PROBLEM DESCRIPTION —
Check the three statements that follow against the email on the scheduler API proposal. For each, answer yes if it agrees with the email or no if it does not, and quote the exact words that decide it. (a) Under model (1), schedulers would be expressing limits. (b) The two models are complementary. (c) In the demand quantity spectrum, "suppressed" stands for infinite additional demand.

Re: New scheduler API proposal: unsuppress and clear_filter

Benjamin Mahler Mon, 10 Dec 2018 17:07:03 -0800

I think we're agreed:

    -There are no schedulers modeling the existing per-agent time-based
filters that mesos is tracking, and we shouldn't go in a direction that
encourages frameworks to try to model and manage these. So, we should be
very careful in considering something like CLEAR_FILTERS. We're probably
also agreed that the current filters aren't so great. :)
    -Letting a scheduler have more explicit control over the offers it gets
(both in shape of the offers and overall quantity of resources) is a good
direction to go in to reduce the inefficiency in the pessimistic offer
model.
    -Combining matchers of model (2) with REVIVE may eliminate the need for
CLEAR_FILTERS. I think once you have global matchers in play, it eliminates
the need for the existing decline filters to involve resource subsets and
we may be able to move new schedulers forward with a better model without
breaking old schedulers.


I don’t think model (1) was understood as intended. Schedulers would not be
expressing limits, they would be expressing a "request" equivalent to “how
much more they want”. The internal effective limit (equal to
allocation+request) is just an implementation detail here that demonstrates
how it fits cleanly into the allocation algorithm. So, if a scheduler needs
to run 10 tasks with [1 cpu, 10GB mem], they would express a request of
[10cpus ,100GB mem] regardless of how much else is already allocated at
that role/scheduler node.

>From a scheduler's perspective the difference between the two models is:

(1) expressing "how much more" you need
(2) expressing an offer "matcher"

So:

(1) covers the middle part of the demand quantity spectrum we currently
have: unsuppressed -> infinite additional demand, suppressed -> 0
additional demand, and now also unsuppressed w/ request of X -> X
additional demand

(2) is a global filtering mechanism to avoid getting offers in an unusable
shape

They both solve inefficiencies we have, and they're complementary: a
"request" could actually consist of (1) and (2), e.g. "I need an additional
10 cpus, 100GB mem, and I want offers to contain [1cpu, 10GB mem]".

I'll schedule a meeting to discuss further. We should also make sure we
come back to the original problem in this thread around REVIVE retries.

On Mon, Dec 10, 2018 at 11:58 AM Benjamin Bannier <
benjamin.bann...@mesosphere.io> wrote:

> Hi Ben et al.,
>
> I'd expect frameworks to *always* know how to accept or decline offers in
> general. More involved frameworks might know how to suppress offers. I
> don't expect that any framework models filters and their associated
> durations in detail (that's why I called them a Mesos implementation
> detail) since there is not much benefit to a framework's primary goal of
> running tasks as quickly as possible.
>
> > I couldn't quite tell how you were imagining this would work, but let me
> spell out the two models that I've been considering, and you can tell me if
> one of these matches what you had in mind or if you had a different model
> in mind:
>
> > (1) "Effective limit" or "give me this much more" ...
>
> This sounds more like an operator-type than a framework-type API to me.
> I'd assume that frameworks would not worry about their total limit the way
> an operator would, but instead care about getting resources to run a
> certain task at a point in time. I could also imagine this being easy to
> use incorrectly as frameworks would likely need to understand their total
> limit when issuing the call which could require state or coordination among
> internal framework components (think: multi-purpose frameworks like
> Marathon or Aurora).

DATA EXCERPT —
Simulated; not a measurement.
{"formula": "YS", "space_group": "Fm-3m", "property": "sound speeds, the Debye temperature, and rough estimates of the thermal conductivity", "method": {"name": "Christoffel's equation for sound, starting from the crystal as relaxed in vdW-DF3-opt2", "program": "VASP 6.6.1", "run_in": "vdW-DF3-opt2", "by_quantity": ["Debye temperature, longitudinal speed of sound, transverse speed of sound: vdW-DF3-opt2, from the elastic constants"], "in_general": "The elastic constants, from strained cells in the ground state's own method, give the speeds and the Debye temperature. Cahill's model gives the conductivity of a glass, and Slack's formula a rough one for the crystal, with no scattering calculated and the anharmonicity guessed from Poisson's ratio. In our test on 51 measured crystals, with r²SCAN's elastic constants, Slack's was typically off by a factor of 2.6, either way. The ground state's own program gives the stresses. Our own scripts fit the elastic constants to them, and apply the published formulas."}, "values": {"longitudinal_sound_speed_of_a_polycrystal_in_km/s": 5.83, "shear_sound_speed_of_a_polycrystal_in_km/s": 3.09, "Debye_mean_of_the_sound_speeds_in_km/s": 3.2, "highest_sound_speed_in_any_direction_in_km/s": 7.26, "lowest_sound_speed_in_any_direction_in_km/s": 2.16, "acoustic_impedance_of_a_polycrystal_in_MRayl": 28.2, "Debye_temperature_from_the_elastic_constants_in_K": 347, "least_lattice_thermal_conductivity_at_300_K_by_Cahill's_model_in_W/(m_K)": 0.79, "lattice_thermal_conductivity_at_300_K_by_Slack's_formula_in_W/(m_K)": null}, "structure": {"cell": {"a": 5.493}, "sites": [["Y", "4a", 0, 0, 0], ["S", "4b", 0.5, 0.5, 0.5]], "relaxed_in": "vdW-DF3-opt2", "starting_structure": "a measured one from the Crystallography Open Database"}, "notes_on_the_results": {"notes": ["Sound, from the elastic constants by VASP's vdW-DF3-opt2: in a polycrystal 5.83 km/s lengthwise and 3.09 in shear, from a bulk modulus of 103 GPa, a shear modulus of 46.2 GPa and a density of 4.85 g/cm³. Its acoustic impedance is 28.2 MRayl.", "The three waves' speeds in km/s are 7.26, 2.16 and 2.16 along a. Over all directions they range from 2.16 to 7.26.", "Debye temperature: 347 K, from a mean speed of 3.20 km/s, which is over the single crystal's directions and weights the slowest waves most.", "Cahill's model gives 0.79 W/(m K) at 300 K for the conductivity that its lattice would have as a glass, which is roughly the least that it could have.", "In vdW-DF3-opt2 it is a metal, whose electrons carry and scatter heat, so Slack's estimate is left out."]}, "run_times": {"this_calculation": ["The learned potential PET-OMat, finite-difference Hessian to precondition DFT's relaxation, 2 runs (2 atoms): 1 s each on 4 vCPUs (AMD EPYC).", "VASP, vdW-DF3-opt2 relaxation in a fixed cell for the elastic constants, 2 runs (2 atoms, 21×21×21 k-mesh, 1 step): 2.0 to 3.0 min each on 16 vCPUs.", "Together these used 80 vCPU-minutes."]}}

PROBLEM SOLUTION —
(a) No: "Schedulers would not be expressing limits". (b) Yes: "they're complementary". (c) No: "suppressed -> 0 additional demand".